+++ Provided passage +++
What you can do to minimise the number of lessons you need to pass your driving test.
We have asked our learners, driving instructors and also looked into the patterns of learner driver’s behaviour to give you these top 10 ways to reduce the number of lessons you need. The learner drivers with the best habits tend to progress the quickest.
1. Make sure you have a great driving instructor that you get on with.
It seems sensible to suggest that you need to be able to “get on with” your driving instructor. But it will make a huge difference. You have to be able to relate to them trust them and they should be able to help you understand and reflect on your performance while working with you to hit your goals. This alone will help you reduce the number of hours you need. If you don’t like your instructor, you won’t learn as quickly, the time between lessons will be spent worrying about them and time in the car will drag and not be used effectively.
Make sure you get on with your instructor to ensure you learn quicker
So what makes a great driving instructor? Aren’t all instructors the same?
All driving instructors who are legal, are registered with the DVSA. But we do find that the quality of driving instructors differs dramatically. If you have an instructor who is just “doing it for pocket money” as they are near retirement, or took early retirement and are just keeping their pension topped up, they often are not enthusiastic and will not put the effort in that a dedicated and enthusiastic instructor will. Also, the DVSA have also been working to change the way driving instructors are trained as they want a more client-centred approach, with coaching and reflection as the main training tools. This is due to come in anytime around December 2017 to February 2018 after they have got parliamentary approval (it was originally scheduled for October 2017). Lots of the older generation of driving instructors will never have had any training on client-centred approaches or coaching techniques. They will be able to tell you what you need to do to pass a test, but a trained coach will be able to help you with your needs and ensure you learn the areas that you need to improve on and skip the areas you don’t, this will minimise the lessons you need but also keep you safe on today’s roads – thus making the driving test easier to pass.
Find an enthusiastic driving coach to minimise the hours you need
2. Ask and plan what you can do between lessons.
+++
Exercise details ▸ According to the text above on reducing the number of driving lessons you need, with which body are all legal driving instructors registered?
+++ Stored data +++
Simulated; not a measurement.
{"formula": "La4NiAu3", "space_group": "Pmm2", "property": "Bader charges", "method": {"name": "r²SCAN, with Bader's analysis of the density", "program": "our DFT code", "known_error": "In our tests on over 100 crystals, our DFT code's and VASP's mean charges of an element differed by 0.01 e in the median, and by about 0.3 e at most, in perchlorates, where our DFT code's match a calculation with all the electrons."}, "notes": ["Sites are numbered by element in the order of the structure's list, and are given only where an element's atoms differ by 0.05 e or more.", "A Bader charge is not an oxidation state: in a salt it's usually smaller, and in an alloy it also counts how the atoms share the space.", "Our own script averages the atoms' charges, and gives any maximum of the density on a bond between two like atoms of a non-metal or metalloid to those atoms.", "Electrons between the atoms, as in an electride, count as an atom's unless the density has a maximum there.", "The values leave out spin–orbit coupling."], "values": {"mean_charges_e": {"La": 1.41, "Ni": -1.19, "Au": -1.48}, "charges_of_unlike_sites_e": {"La1": 1.4, "La2": 1.5, "La3": 1.42, "La4": 1.31, "Au1": -1.56, "Au2": -1.44, "Au3": -1.46}, "mean_basin_volumes_Å3": {"La": 23.9, "Ni": 24.4, "Au": 31.0}}, "structure": {"cell": {"a": 3.982, "b": 4.746, "c": 11.272}, "sites": [["La", "1a", 0, 0, 0], ["La", "1b", 0, 0.5, 0.2868], ["La", "1c", 0.5, 0, 0.5285], ["La", "1d", 0.5, 0.5, 0.7843], ["Ni", "1a", 0, 0, 0.7338], ["Au", "1b", 0, 0.5, 0.5702], ["Au", "1c", 0.5, 0, 0.2365], ["Au", "1d", 0.5, 0.5, 0.0625]], "relaxed_in": "r²SCAN", "starting_structure": "a calculated one from the Alexandria database"}, "ground_state": {"method": "r²SCAN", "program": "our DFT code", "energy_above_hull_meV_per_atom": 20, "magnetic_order": "none"}, "run_times": {"this_property": ["Our DFT code, r²SCAN single point with Bader charges (8 atoms, 432 k-points): 93 s on 4 vCPUs (AMD EPYC)."]}}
+++
Written answer ▸ The DVSA.